Just a crop, exactly as Bob says. The whole "1.5 magnification" thing is misleading and is intended to make you think you're getting something for nothing, when in fact you're getting less from the same.
Dave! What do you mean? BTW I like your homepage, great work!
I made a somple test by using D100 and a F100 and two 20mm lenses. I could not notice any magnification effect on the D100 so I have to agree that the 1,5 factor is just a simple crop. The owner's manual which came with the D100 is a bit misleading in this respect, at least so it seems (to make us happy).
What I meant was that the D series cameras although cobbled together from exisiting 35mm bits are in reality not 35mm but a new smaller format. So if you change your 'film' format you get different magnification from the same focal length (assuming you use the whole frame available). My 90mm Super Angulon on my 5x4 monorail is a great wideangle but if I could glue it on the D100 it would be a nice little telephoto (a tad expensive tho'!)
Don't you think that a lot of the anxiety about small CCDs is because we think of them as digital 35mm cameras. When Nikon eventualy completely restyle pro digital cameras (as they will!) and they don't look anything like F5s we won't even need to know what the physical dimensions of the chip are.
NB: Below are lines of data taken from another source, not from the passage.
Within DFT (r2SCAN), YFe (space group Pnma) is found to have a shortest Fe–Fe bond length of 2.37 Å and a nearest-neighbour bond length d(Y–Fe) of 2.97 Å.

Within r2SCAN+rVV10, Rb₂USb₂S₆ (space group C2/m) is found to have a nearest-neighbour bond length d(U–S) of 2.68 Å, a nearest-neighbour bond length d(Sb–S) of 2.72 Å and a nearest-neighbour bond length d(Rb–S) of 3.32 Å.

Simulation summary

[r²SCAN+SOC] SnHf2GeO8 [Cmm2, #35], titanium-for-tin substitution (Ti_Sn), substitution level 1/4: substitutional energy = -4.4 eV
[DFT (PBEsol)] RuCo4Ni3 [Pmm2], (110) surface, 8.1 Å film: γ_surf = 2.5 J/m^2
[r2SCAN meta-GGA] Ge7C [Pm, #6]: unit-cell parameter a = 6.288 Å, cell length b = 3.804 Å, c = 6.624 Å
[DFT (PBEsol)] NbTaO5 [Pmc21, #26]: V/N = 17 Å^3/atom
[r2SCAN meta-GGA] Al2PN [Cm, #8], oxygen-for-phosphorus substitution (O_P) (site 1 of 2), substitution level 1/9: unit-cell parameter a = 6.015 Å, cell length b = 10.42 Å, c = 5.491 Å, lattice volume change on a per-atom basis = -1.853 %
[mBEEF] iron tetraphosphide (FeP4), (110) thin film, t ≈ 9 Å, outermost P atoms replaced with Sb: ionization potential (IP) = 4.9 eV
[HSEsol] Zn4CdSeTe4 (100) [Imm2, #44], film thickness 4.3 Å: ionization potential (IP) = 6.1 eV
[HSE06 hybrid DFT] VK3O8 [I-42m, #121], titanium-for-vanadium substitution (Ti_V), substitution level 1/4: calculated HOMO-LUMO gap = 0.588 eV, total spin moment per cell = 1 Bohr magnetons, maximum site-projected spin moment = 0.129 Bohr magnetons
[WC] cubic SrTiO3 [Pm-3m], W substituting for Ti, 1 in 8 (remark: doubtful: the moment doesn't fit the electron count, so bands are partly filled on this k-mesh): total spin moment per cell = 0.727 Bohr magnetons, maximum site-projected spin moment = 0.122 Bohr magnetons
[HSE06 hybrid DFT] Mo6NbTaTi (100) [Fmm2, #42], film thickness 9.1 Å (remark: doubtful: it includes the strain energy of another functional's geometry): γ_surf = 2.9 J/m^2
[r2SCAN meta-GGA] GaBa5 (110) [P4/mmm, #123], film thickness 8.8 Å: density of states within about 0.2 eV of the Fermi energy = 1.472 states/eV per atom
[r²SCAN+D4] Ga5As4Sb [I-4], neutral As interstitial, 40-atom cell, from the pure elements (remark: doubtful: it includes the strain energy of another functional's geometry): ΔE_f = 3.3 eV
DFT results

tetragonal AgHg₂InS₄ (I4̄2m, no. 121), uniaxially strained by +2% along [001] / DFT-HSE06 / computed minimum direct energy gap 0.928 eV / E_strain 0.884 meV/atom / applied uniaxial stress (σ > 0 for tension) 0.575 GPa
monoclinic Sn₂ZnO₃ (P2₁/m, no. 11) / DFT-r2SCAN / computed minimum direct energy gap 2.504 eV
cubic perovskite BaSiO₃ / r2SCANh / computed minimum direct energy gap 3.276 eV
monoclinic Na₂YAsO₄ (P2/m, no. 10) / r2SCANh / computed minimum direct energy gap 2.871 eV
rhombohedral Ag₃CuS₂ (R3̄m, no. 166) / DFT-HSE06 / computed minimum direct energy gap 2.571 eV; vs experiment: Ag3CuS2 (I41/amd): optical gap = 1.05 eV (at room temperature, by diffuse reflectance, on a powder)
monoclinic CsI₂ (C2/m, no. 12) / DD-r2SCANH / computed minimum direct energy gap 3.239 eV
monoclinic Li₃AsSe₃S (Cm, no. 8), fixed Li₃SbSe₃S cell / DFT-HSE06 / computed minimum direct energy gap 2.469 eV
dreyerite (BiVO₄) / WC / computed minimum direct energy gap 2.474 eV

DFT results

At the revTPSS level, Sn2GeCSi4O16 (C2) (remark: doubtful: it includes the strain energy of another functional's geometry) shows an E_f of -2.02 eV per atom.
According to PBE, substitutional nickel on the silicon site in tetragonal Si2W (I4/mmm, #139) (25% Ni doping, -3.6% biaxial strain in the (001) plane) has an electronic DOS in a window of about ±0.4 eV centered on the Fermi energy of 0.790 states/eV per atom.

Simulation summary

Within LAK, tetragonal MgAg₂Sn (P4/mmm) (remark: doubtful) is found to have a mean Fermi velocity of 10.70 10⁵ m/s.
orthorhombic MnNi (Cmmm) was studied in MEAM (force field) (remark: without LO-TO splitting), where its top optical phonon equals 274 cm-1.
Within OFR2, tetragonal Hf₄CN₃ (I4/mmm) is found to have a volume of 12 Å³/atom.
Within DFT-LDA, Sc2O3 (P63/mmc) (remark: without LO-TO splitting) is found to have a top optical phonon of 685 cm-1. In the lab, Sc2O3 (Ia-3) shows a highest zone-centre phonon of 669 cm⁻¹ (powder, Raman).
Within r2SCAN+SOC, Al3SeS (P2/m) is found to have an energy of formation of -0.4 eV/atom.
Within DFT (PBEsol), tetragonal CaSnSe₂ (P4/mmm) (remark: doubtful) is found to have an energy of mixing from SnSe and CaSe in the Fm-3m structure of -4.884 meV/atom.
Within r2SCAN meta-GGA, β-Co2As2O7 (C2/m) (at 15 GPa) (remark: doubtful: the cells may be in different spin or electronic states, so their differences needn't come from the stated change) is found to have a lowest optical phonon at the zone centre (negative if imaginary) of -149.1 cm⁻¹.
Within HSE06+D3(BJ), orthorhombic copper germanate (Pmma) (under uniaxial strain of -1.5% in the [010] direction, other dimensions fixed) (remark: not the ground state) is found to have a largest spin moment on one atom of 0.775 μB, an energy relative to the unstrained cell of 2.991 meV/atom and a uniaxial stress, positive in tension of -5.492 GPa.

After all 35mm only came about 'cause someone had a load of old cine film kicking around and they built a camera around it....
Exactly! It's just different. Period. If a spec is given for a medium format, you wouldn't ask, "What's that in 35mm equivalent." It's a silly question. Like, "Do you walk to work or carry your lunch."
It's funny to hear so many people complain about the 1.5 crop. With Nikon making lenses to cover the wide, isn't a lighter camera more ideal for all day shooting? So what if you have to think of your 300mm as a 450mm. Once you get a feel for it, it is easy to adjust. For most of us that have gone to all digital we never even think twice about it.
OK...I have a question. I understand the 1.5x crop and field of view. Now for my question; does a 300mm lens on an f5 and a 200mm lens on a d100 produce the same photographic image. In other words (and I don't exactly know how to say this) if I take a photo of a bird in a tree with a 300mm on f5 and 200mm on d100, and print them both out (not resized) to 4x6 prints (or any equal sized print for that matter), would the bird appear the same size in both photos?
The crop and image magnification issue somewhat confuses me in that is the field of view and magnification the same thing? If I reduce the field of view am I in essence magnifying?
What would be identical though, would be to use that same 200mm lens on both cameras, then crop the F5 image to only be the central section of the image and enlarge it to match the dimensions of the D100 image.
Bob's answer is precise and accurate. Here's the math:
1. 1/u + 1/v = 1/F
2. M = v/u = I/S
where; u is distance from focal plane to subject, v is distance from focal plane to image, F is focal length, M is magnification, I is image size, S is subject size.
In fact, the whole debate about focal length is settle in equation 1, because u and v held constant means F is determined. Said in D100 terms, the focal length of a lens on the D100 (image plane located right where it is on a 35mm cousin) is equal to focal length of the 35mm cousin.
Magnification is settled by equation 2. Again, u and v are constant so M is equivalent for D100 and 35mm cousin.
Confusion comes when you make the print. The same size IMAGE in print (see bob's example) will occupy more of the D100 frame. This is another way of saying the portion of the image circle used is bigger for 35mm.
Instead of saying the, "focal length is greater," D-SLR makers should have said, "You get to use the center of the image circle." That's the very best part--lowest distortion, least fall off, etc."
In your example, you made the same size PRINT image and frame. You did that by magnifying the D100 print 1.5 times as much as the 35mm print. Think about the circle of confusion and you will understand why Bob says that DOF is different. DOF and Magnification have the same relationship to CoC.